Wrecking the top runners of your organization can actually cost you more than benefitting. Only a truly effective incentive compensation plan keeps a balance between the organizational goals and needs of the workforce.

Indeed, the best incentive compensation plan design reflects in its rewards, transparency, simple and smooth processes that remodel sales operations from beginning till the end.

Hallmarks of Incentive Compensation Plan

If you ever run out of ways to encourage your employees to perform their best, here are a few ways to make sure they engage and stay motivated to meet new goals:

Trust and Transparency

It is essential for businesses to lay down the objectives of the incentive compensation program and how to achieve them. This practice will make sales employees clear as to what is expected of them and rewards and recognition they can receive for their individual contributions.

Pay According to the Worth

If you want your employees to change their behavior patterns or work with more diligence, then it becomes even more important to keep the weight of the bonus program high. Employees will be able to determine if the reward is worth changing their work approach or not. So, bring good to the employee table so they feel encouraged to achieve their performance goals.

Flexibility and Adaptability

Make sure you keep the incentive compensation program flexible so if the market gets hit, the business strategy can change. To capture such opportunities right, you need to plan for the upcoming changes.

If sales leaders can easily make modifications to the compensation plan design and drive selling behaviors towards accomplishing new objectives, the organization eventually becomes flexible to stay competitive, despite the challenges.

Keep it Simple

Companies need to communicate the compensation plan clearly to the sales employees. Sales leaders need to explain the ‘why’ behind every sale goal and then track, compare, and adjust the plan if the need arises.

It might be a little daunting for organizational leaders to spend their time on this important activity. However, it can be easily achieved by offloading regular operational tasks. This gives time to focus on future strategies and directing the workforce in the right direction.

Compensate for Every Sale

When sales representatives make a sale that adds to the profit of the organization significantly, compensate them. Compensating only on the sales of specific products and not others demotivate the workforce and force them to leave the organization.

Only credible sale companies pay high commissions on sales that produce higher profits despite the type of product. Rewarding employees for every sale benefits the corporation and syncs them with your business goals.

Give Credits to the Team

Taking the credit of your sales personnel is the quickest way to frustrate them. Productive and hard-working sales representatives get motivated by recognition. So, as a leader, it is your utmost responsibility to celebrate their small to big achievements in front of the top-level executives and at meetings as well.

Focus on Results

Excellent sales personnel work better in an environment when their performance is assessed on the basis of measurable business goals. Because at the end of the day, results matter, not the effort of physical time spent on the work chair.

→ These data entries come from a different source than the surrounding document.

Computed values

Formula, Symmetry, System, Method, Remark, Formation energy [eV]
iridium nickel silicide (IrNiSi), P4/nmm, "neutral V_Ir center, relative to the pure elements, supercell of 24 atoms", DFT (PBEsol), -, 0.57
Y6ScGaN8, P2/m, "neutral Y vacancy (site 3 of 4), 32-atom cell, from the pure elements", mBEEF, doubtful: it includes the strain energy of another functional's geometry, 8.87
AgHg2I5, P1, "neutral Ag vacancy, 32-atom cell, from the pure elements", DFT (r2SCAN), doubtful: it includes the strain energy of another functional's geometry, 1.15
Ge9Si5, Cm, "neutral V_Si center (site 4 of 5), 42-atom host supercell, Si-rich regime", MACE-MPA-0 (machine-learned potential), -, 2.33
WPt6Au intermetallic, P4/mmm, "neutral W_Au center, relative to the pure elements, supercell of 32 atoms", r2SCAN+SOC, doubtful: it includes the strain energy of another functional's geometry, -0.18
SrPd4Al8 intermetallic, C2/m, "neutral Pd_Al center (10-fold site), relative to the pure elements, supercell of 26 atoms", hybrid DFT (HSE06), doubtful: it includes the strain energy of another functional's geometry, -0.40
CrGa3 intermetallic, P42/mnm, "neutral V_Ga center (2-fold site), 32-atom host supercell, Ga-rich regime", DFT (PBEsol), doubtful, 2.35
InGa3P3Sb, Pm, "neutral In_P center (next to 4 Ga), relative to the pure elements, supercell of 32 atoms", SevenNet-0 (machine-learned potential), -, 1.43
strontium ruthenium aluminum oxide (SrRuAlO6), P312, "neutral Sr_i center, relative to the pure elements, supercell of 27 atoms", r2SCAN+D3(BJ), doubtful: it includes the strain energy of another functional's geometry, -5.76
Ti4V2C3N3, P4mm, "neutral Vac_Ti center (site 2 of 4), relative to the pure elements, supercell of 48 atoms", DFT (r2SCAN), -, 6.36
lead bismuth selenide (Pb7Bi4Se13), P-1, "neutral Se_Bi center (site 1 of 2), relative to the pure elements, supercell of 48 atoms", r2SCAN+rVV10, doubtful: it includes the strain energy of another functional's geometry, 1.98
LaPd7 intermetallic, Fm-3m, "neutral Pd_La center, 32-atom host supercell, Pd-rich regime", PET-OMat-S (machine-learned potential), -, 0.79
zirconium titanium sulfide (Zr2TiS6), P-3m1, "neutral Cu_i center, relative to the pure elements, supercell of 36 atoms", PET-OMat-S (machine-learned potential), doubtful: it includes the strain energy of another functional's geometry, -0.02
yttrium scandium indium nitride (YSc4InN6), P3m1, "neutral V_N center (site 1 of 6), relative to the pure elements, supercell of 36 atoms", PET-MAD-S 1.6+D3(BJ) (machine-learned potential), -, 4.40
nickel aluminum germanide (Ni4AlGe), Pmc21, "neutral V_Ge center, relative to the pure elements, supercell of 24 atoms", DFT (PBEsol), -, 2.75
LaIr2Al3 intermetallic, Cmcm, "neutral Al_La center, relative to the pure elements, supercell of 24 atoms", r2SCAN+SOC, doubtful: it includes the strain energy of another functional's geometry, 3.04
Mg3ZrPd4 intermetallic, P4/mmm, "neutral Zr_Pd center (8-fold site), relative to the pure elements, supercell of 32 atoms", mBEEF, doubtful: it includes the strain energy of another functional's geometry, 2.84
AlSCl, -, "neutral Cl_S center in a sheet, relative to the pure elements, supercell of 36 atoms", SevenNet-0 (machine-learned potential), -, 0.14
lanthanum yttrium lutetium oxide (La2Y3LuO9), P3m1, "neutral H_i center, relative to the pure elements, supercell of 45 atoms", hybrid DFT (HSE06), doubtful: it includes the strain energy of another functional's geometry, 2.28
Na4MgSi2Se6, C2, "neutral Se_Na center (site 1 of 4), relative to the pure elements, supercell of 26 atoms", DFT (r2SCAN), -, 4.05
calcium copper zinc germanide (Ca2CuZn4Ge3), P-4m2, "neutral Cu_i center, relative to the pure elements, supercell of 30 atoms", DFT (PBEsol), -, 1.03
Hf2TaAu intermetallic, P4/mmm, "neutral Ta_Hf center, relative to the pure elements, supercell of 32 atoms", PET-OMAD-S (machine-learned potential), doubtful: it relaxed to a cell whose proportions differ from the given one's by over 8%, 0.43
Ca4BiTe2I, I4/mmm, "neutral H_i center, relative to the pure elements, supercell of 32 atoms", hybrid DFT (HSE06), doubtful: it includes the strain energy of another functional's geometry, 1.54
hexagonal KLiSO4, -, "neutral V_O center (2-fold site), relative to the pure elements, supercell of 42 atoms", revTPSS, doubtful: it includes the strain energy of another functional's geometry, 2.90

Thus, refrain from micromanaging your sales team as this can really put them off to perform. Set out clear expectations and keep evaluating their performance-focused on final outcomes.

Keep them Motivated

Excellent sales workforce value integrity, more than anything else. They strongly believe that professionalism, passion for work, trustworthiness, and product knowledge are what clients value most about them.

Sales representatives stay a lot motivated when they believe in their ability to match customers with a perfectly apt solution. Lying to your customers will make them lose trust in your organization. Humans, after all, run on faith and honesty.

Productive Meetings

Before you invite the sales team to a meeting, think about whether or not it’s essential for them to attend it. If it’s not, don’t let them waste their precious time when they can pitch the prospects.

The best thing that you can do is to provide the maximum information in a minimum time. So, start your meeting with an agenda and stick to it to make the meetings more productive.

Conclusion

Not appreciating and recognizing the efforts of your sales team could be detrimental to the corporate growth of your business. Instead of just relying on motivating the employees to deliver desired work, companies need to take a closer look at the incentive compensation plan design keeping both the reps and business goals in mind.

Creating a powerful and scalable compensation program can transform the sales department which improves business operations, too. Thus, the kind of investment that you make in your sales team is worth every strategic effort and penny that you spend.